Internet Evolution 2011
Reflections on the ways in which the Internet is changing on a global scale
The Internet is evolving. The majority of end-users perceive this evolution in the form of changes and updates to the software and networked applications that they are familiar with, or with the arrival of entirely new applications that change the way they communicate, do business, entertain themselves, and so on. Evolution is a constant feature throughout the network ‘stack’. Fundamental discoveries in optical networking that allow ever more bandwidth to be obtained from deployed fibre-optic cables, new standards for wired and wireless link technologies (such as 100 gigabit Ethernet and LTE), new congestion control algorithms, improved security infrastructures: these are all examples of the kind of evolution that most users don’t see.
As the Internet becomes an ever more pervasive and critical infrastructure underpinning society and commerce around the globe, so understanding the ways in which the Internet is changing grows in importance for technologists and policymakers alike.

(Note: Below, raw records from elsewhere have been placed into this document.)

Relaxed structures: Ti7CN6

The amount of O in Ti7CN6 was varied, by putting it in place of one N atom (site 2 of 3) in cells of 42 and 14 atoms. In each cell the atoms and the lattice relaxed.

O substituting for N (site 2 of 3) in Ti7CN6 (R-3m), 5.56% O, relaxed in PBEsol (Quantum ESPRESSO):
42
Lattice="-4.4774 -2.5852 0.0005 -4.4772 2.5849 0.001 1.4952 -0.8632 -17.0597" pbc="T T T"
C -1.49 -0.863 -17.056
Ti -2.981 -1.721 -15.837
Ti -4.474 0.86 -15.835
Ti -1.492 0.857 -15.837
N -5.968 -0.002 -14.578
N -2.982 -0.002 -14.588
N 0.002 -0.001 -14.579
Ti -4.468 -0.859 -13.378
Ti -1.499 -0.858 -13.374
Ti -2.982 1.713 -13.378
N -2.983 -1.717 -12.17
N -4.469 0.857 -12.172
N -1.497 0.856 -12.17
Ti -4.474 -2.586 -10.991
Ti -5.967 -0.003 -10.991
Ti -2.985 0 -10.914
N -4.466 -0.856 -9.735
N -1.5 -0.857 -9.735
N -2.984 1.711 -9.735
Ti -2.985 -1.82 -8.568
Ti -5.886 -1.675 -8.567
Ti -4.558 0.908 -8.565
N -5.969 0 -7.318
O -2.984 -0.001 -7.323
N 0.001 -0.001 -7.319
Ti -4.554 -0.909 -6.063
Ti -1.413 -0.907 -6.065
Ti -7.46 -0.772 -6.063
N -2.984 -1.711 -4.897
N -4.466 0.855 -4.896
N -1.503 0.854 -4.897
Ti -4.477 -2.584 -3.655
Ti -5.971 -0.001 -3.654
Ti -2.982 -0.002 -3.718
N -4.472 -0.859 -2.473
N -1.496 -0.859 -2.472
N -2.985 1.718 -2.473
Ti -2.984 -1.719 -1.218
Ti -4.472 0.859 -1.222
Ti -1.496 0.859 -1.218
C -5.97 0 0.002
C 0 0 0.001

O substituting for N (site 2 of 3) in Ti7CN6 (R-3m), 16.7% O, relaxed in PBEsol (Quantum ESPRESSO):
14
Lattice="-2.9849 0 0 1.4925 -2.585 0 1.4925 0.8617 17.1153" pbc="T T T"
C 0 0 0.001
Ti -1.492 -0.862 1.233
N 0 -1.723 2.487
Ti 0 0 3.667
N -1.492 -0.862 4.889
Ti 0 -1.723 6.124
N 0 0 7.325
Ti -1.492 -0.862 8.428
O 0 -1.723 9.77
Ti 0 0 11.122
N 1.492 -0.862 12.223
Ti 0 -1.723 13.421
N 0 0 14.649
Ti 1.492 -0.862 15.911
Relaxed structures: TlOCl

In TlOCl, every Cl atom was replaced by Br or I. Each began in the structure of TlOCl, and the atoms and the lattice relaxed within its symmetry.

TlOCl (Pmmn), relaxed in r2SCAN+D3(BJ) (VASP):
{"group": "Pmmn", "origin": 2, "cell": {"a": 3.691, "b": 4.212, "c": 8.113}, "sites": [["Cl", "2b", 0.25, 0.75, 0.3582], ["O", "2b", 0.25, 0.75, 0.9541], ["Tl", "2a", 0.25, 0.25, 0.8682]]}

TlOCl (Pmmn), relaxed in rev-vdW-DF2 (VASP):
{"group": "Pmmn", "origin": 2, "cell": {"a": 3.716, "b": 4.257, "c": 8.12}, "sites": [["Cl", "2b", 0.25, 0.75, 0.3618], ["O", "2b", 0.25, 0.75, 0.9548], ["Tl", "2a", 0.25, 0.25, 0.867]]}

TlOCl (Pmmn), relaxed in HSE06+D3(BJ) (VASP):
{"group": "Pmmn", "origin": 2, "cell": {"a": 3.675, "b": 4.142, "c": 7.971}, "sites": [["Cl", "2b", 0.25, 0.75, 0.3609], ["O", "2b", 0.25, 0.75, 0.9537], ["Tl", "2a", 0.25, 0.25, 0.8658]]}

TlOCl (Pmmn), relaxed in LDA (SIESTA):
{"group": "Pmmn", "origin": 2, "cell": {"a": 3.669, "b": 4.228, "c": 7.756}, "sites": [["Cl", "2b", 0.25, 0.75, 0.3761], ["O", "2b", 0.25, 0.75, 0.9563], ["Tl", "2a", 0.25, 0.25, 0.8622]]}

TlOBr (Pmmn), relaxed in r2SCAN+D3(BJ) (VASP):
{"group": "Pmmn", "origin": 2, "cell": {"a": 3.787, "b": 4.179, "c": 8.745}, "sites": [["Br", "2b", 0.25, 0.75, 0.3497], ["O", "2b", 0.25, 0.75, 0.9624], ["Tl", "2a", 0.25, 0.25, 0.8774]]}

TlOBr (Pmmn), relaxed in rev-vdW-DF2 (VASP):
{"group": "Pmmn", "origin": 2, "cell": {"a": 3.817, "b": 4.215, "c": 8.749}, "sites": [["Br", "2b", 0.25, 0.75, 0.3538], ["O", "2b", 0.25, 0.75, 0.9633], ["Tl", "2a", 0.25, 0.25, 0.8759]]}

TlOBr (Pmmn), relaxed in HSE06+D3(BJ) (VASP):
{"group": "Pmmn", "origin": 2, "cell": {"a": 3.763, "b": 4.107, "c": 8.573}, "sites": [["Br", "2b", 0.25, 0.75, 0.3533], ["O", "2b", 0.25, 0.75, 0.9618], ["Tl", "2a", 0.25, 0.25, 0.8748]]}

TlOI (Pmmn), relaxed in r2SCAN+D3(BJ) (VASP):
{"group": "Pmmn", "origin": 2, "cell": {"a": 3.97, "b": 4.149, "c": 9.48}, "sites": [["I", "2b", 0.25, 0.75, 0.3417], ["O", "2b", 0.25, 0.75, 0.972], ["Tl", "2a", 0.25, 0.25, 0.8878]]}

TlOI (Pmmn), relaxed in rev-vdW-DF2 (VASP):
{"group": "Pmmn", "origin": 2, "cell": {"a": 4.005, "b": 4.174, "c": 9.435}, "sites": [["I", "2b", 0.25, 0.75, 0.3476], ["O", "2b", 0.25, 0.75, 0.973], ["Tl", "2a", 0.25, 0.25, 0.8856]]}

TlOI (Pmmn), relaxed in HSE06+D3(BJ) (VASP):
{"group": "Pmmn", "origin": 2, "cell": {"a": 3.933, "b": 4.072, "c": 9.228}, "sites": [["I", "2b", 0.25, 0.75, 0.3472], ["O", "2b", 0.25, 0.75, 0.9711], ["Tl", "2a", 0.25, 0.25, 0.8846]]}

TlOI (Pmmn), relaxed in LDA (SIESTA):
{"group": "Pmmn", "origin": 2, "cell": {"a": 3.951, "b": 4.124, "c": 9.153}, "sites": [["I", "2b", 0.25, 0.75, 0.3554], ["O", "2b", 0.25, 0.75, 0.9758], ["Tl", "2a", 0.25, 0.25, 0.8832]]}

TlOBr (Pmmn), held on the lattice of TlOCl, relaxed in r2SCAN+D3(BJ) (VASP):
{"group": "Pmmn", "origin": 2, "cell": {"a": 3.691, "b": 4.212, "c": 8.112}, "sites": [["Br", "2b", 0.25, 0.75, 0.3715], ["O", "2b", 0.25, 0.75, 0.9561], ["Tl", "2a", 0.25, 0.25, 0.8711]]}

TlOBr (Pmmn), held on the lattice of TlOCl, relaxed in rev-vdW-DF2 (VASP):
{"group": "Pmmn", "origin": 2, "cell": {"a": 3.716, "b": 4.256, "c": 8.121}, "sites": [["Br", "2b", 0.25, 0.75, 0.3753], ["O", "2b", 0.25, 0.75, 0.9566], ["Tl", "2a", 0.25, 0.25, 0.87]]}

TlOBr (Pmmn), held on the lattice of TlOCl, relaxed in HSE06+D3(BJ) (VASP):
{"group": "Pmmn", "origin": 2, "cell": {"a": 3.675, "b": 4.141, "c": 7.972}, "sites": [["Br", "2b", 0.25, 0.75, 0.3738], ["O", "2b", 0.25, 0.75, 0.9563], ["Tl", "2a", 0.25, 0.25, 0.8689]]}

Reflecting on what those changes mean for the likely future trajectory of the Internet is critical.
Can we think about the Internet as an evolving whole? What form would such evolution take, and where could we look for data that offers insight into changes at the macro scale?
In an effort to tease out some answers to these questions and to provoke thought and further consideration among a wider audience, the Internet Society invited a range of experts to reflect on some recent data-driven observations about the ways in which the Internet is changing on a global scale. We present the data here, along with some of the key findings that we sought reflections on, and then we let the contributors speak in their own voices about how they view the Internet evolving.
We have not sought to drive consensus or to weight the responses we received in any way. Rather we have tried to present a range of views about some of the most clearly discernible trends in how the Internet is changing, backed up by hard data, in the hope that this will cause the reader to think more about what this means for them and for the Internet as a whole.